The first Living Smart homes broke ground in fall 2006. Prairie View Homes, LLC built two homes in Portland’s Eastmoreland neighborhood using Higgins’ design. The townhomes feature various green building elements, and in 2007, were each listed at $319,000. (The Portland region’s average home sales price for the 12-month period ending September 2006 was $320,800.) At the time, Jack Wagnon, owner of Prairie View Homes, praised the program as filling the gap between “proponents of aesthetically pleasing neighborhoods and the skinny lot in-fill builder.” So far, 11 homes have been built using Living Smart designs. Sale prices for these homes vary by location; a cross-section of homes have been sold at prices ranging from $290,000 to $400,000.

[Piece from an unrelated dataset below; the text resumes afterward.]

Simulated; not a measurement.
{"formula": "TlCaMnCl6", "space_group": "P-3", "property": "electric field gradients and quadrupole couplings", "method": {"name": "r²SCAN+U+rVV10 (U = 1.7 eV on Mn)", "program": "dft", "known_error": "In our tests on 74 crystals, none a known magnet or with a U, 83 quadrupole couplings lay typically 10% from the measured ones, but small ones can be far off, and in four salts with nearly degenerate d orbitals Fe's Mössbauer splittings were mostly 1.6 to 3 times too large."}, "notes": ["The gradients are for atoms at rest. Vzz is the tensor's principal value of largest size. A coupling is the size of eQVzz/h, for the isotope's tabulated quadrupole moment Q (Stone, IAEA, INDC(NDS)-0833, 2021). A site's number counts its element's sites in the structure's order.", "Spin–orbit coupling is left out, which can move the gradients at and beside Tl. In our tests it moved some heavy elements' by next to nothing, and Bi's in Bi₂Se₃ by over half.", "We haven't compared a gradient at Tl1 and Tl2 with measurement, so the known error doesn't cover it.", "The gradients are those of the magnetic state, whose order, uneven filling of the orbitals or slight distortion can give a site a gradient or an asymmetry that the structure's symmetry forbids. Where it makes a site's atoms differ, the largest is given. An NQR line leaves out the hyperfine field of that order, which would split it.", "The remaining notes are on the crystal's structure and ground state.", "In our tests on five chlorides and bromides, the gap in r²SCAN with a U was up to 1.5 eV too narrow.", "r²SCAN+U+rVV10 can choose the wrong magnetic order, or give one to a crystal that really has none."], "caution": "Some of these results are doubtful; see the notes after them.", "values": {"sites": {"Tl1": {"Vzz_1e21_V_per_m2": 3.67, "asymmetry": 0.0}, "Tl2": {"Vzz_1e21_V_per_m2": -2.04, "asymmetry": 0.0}, "Ca": {"Vzz_1e21_V_per_m2": 0.87, "asymmetry": 0.0, "isotope": "43Ca", "quadrupole_coupling_size_MHz": 0.854, "highest_NQR_line_MHz": 0.183}, "Mn": {"Vzz_1e21_V_per_m2": 2.3, "asymmetry": 0.0, "isotope": "55Mn", "quadrupole_coupling_size_MHz": 18.4, "highest_NQR_line_MHz": 5.51}, "Cl1": {"Vzz_1e21_V_per_m2": 6.22, "asymmetry": 0.9, "Vzz_axis": "towards a neighbouring Mn", "isotope": "35Cl", "quadrupole_coupling_size_MHz": 12.3, "highest_NQR_line_MHz": 6.93}, "Cl2": {"Vzz_1e21_V_per_m2": 14.8, "asymmetry": 0.49, "Vzz_axis": "towards a neighbouring Tl", "isotope": "35Cl", "quadrupole_coupling_size_MHz": 29.2, "highest_NQR_line_MHz": 15.2}}}, "structure": {"cell": {"a": 6.766, "c": 12.338}, "sites": [["Tl", "1a", 0, 0, 0], ["Tl", "1b", 0, 0, 0.5], ["Ca", "2d", "1/3", "2/3", 0.2265], ["Mn", "2d", "1/3", "2/3", 0.7489], ["Cl", "6g", 0.0087, 0.3783, 0.6509], ["Cl", "6g", 0.0337, 0.6888, 0.8848]], "relaxed_in": "r²SCAN+U+rVV10 (U = 1.7 eV on Mn)", "starting_structure": "a calculated one from the Alexandria database"}, "ground_state": {"method": "r²SCAN+U+rVV10", "program": "dft", "energy_above_hull_meV_per_atom": 58, "magnetic_order": "antiferromagnetic"}, "notes_on_the_results": {"notes": ["By Löwdin's projections, Cl1's p orbital along the axis of Vzz holds 1.80 electrons, and the two across it 1.88 each on average; Cl2's p orbital along the axis of Vzz holds 1.67 electrons, and the two across it 1.91 each on average. These counts move charge from anions to cations, so they compare only between sites with like neighbours, and to about 0.03 electron. In our tests such counts followed large changes of a gradient, but not always those of about 10%.", "Where the asymmetry is near 1, Vzz's sign and axis say little.", "The remaining notes are on the crystal's structure and ground state.", "The crystal's relaxation began in space group P-31c with 18 atoms in the primitive cell, and didn't keep that symmetry.", "Against the structure on which the magnetic orders were first compared, the lowest one's relaxation strains the crystal by up to 1.9% and shifts atoms by up to 0.29 Å."]}, "run_times": {"this_property": ["r²SCAN+U+rVV10 single point with electric field gradients (36 atoms, 48 k-points, spin-polarised): 2.4 min on 16 vCPUs (Intel Xeon).", "r²SCAN+U+rVV10 single point (36 atoms, 48 k-points, spin-polarised): 2.5 min on 16 vCPUs (Intel Xeon).", "Together these used 78 vCPU-minutes."]}}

The Living Smart program has been successful in balancing development of narrow lot, infill housing and preservation of community character. In 2008, the city began working with two other designers featured in the Portland Catalogue to produce additional Living Smart designs that are more modest and affordable; however, the poor economy and lack of financial resources have forced the city to temporarily suspend these plans.

Opportunities for the Future

From 2000 to 2008, growth in median home values (89 percent) far outstripped median income growth (22 percent) for Portland’s residents. The current recession has improved affordability somewhat, but Portland continues to be a desirable place to live, and housing prices are expected to increase over the long term. In addition, the city’s population is projected to grow to 1 million during the next 20 years and to 2 million during the next 40 years. The resulting demand for housing will escalate developmental pressures on existing infill lots. With the Living Smart program, the city is poised to promote residential infill development well into the future. Adding design prototypes to the program that are more affordable to build will boost the city’s goal of developing more small houses to meet the need for entry-level housing.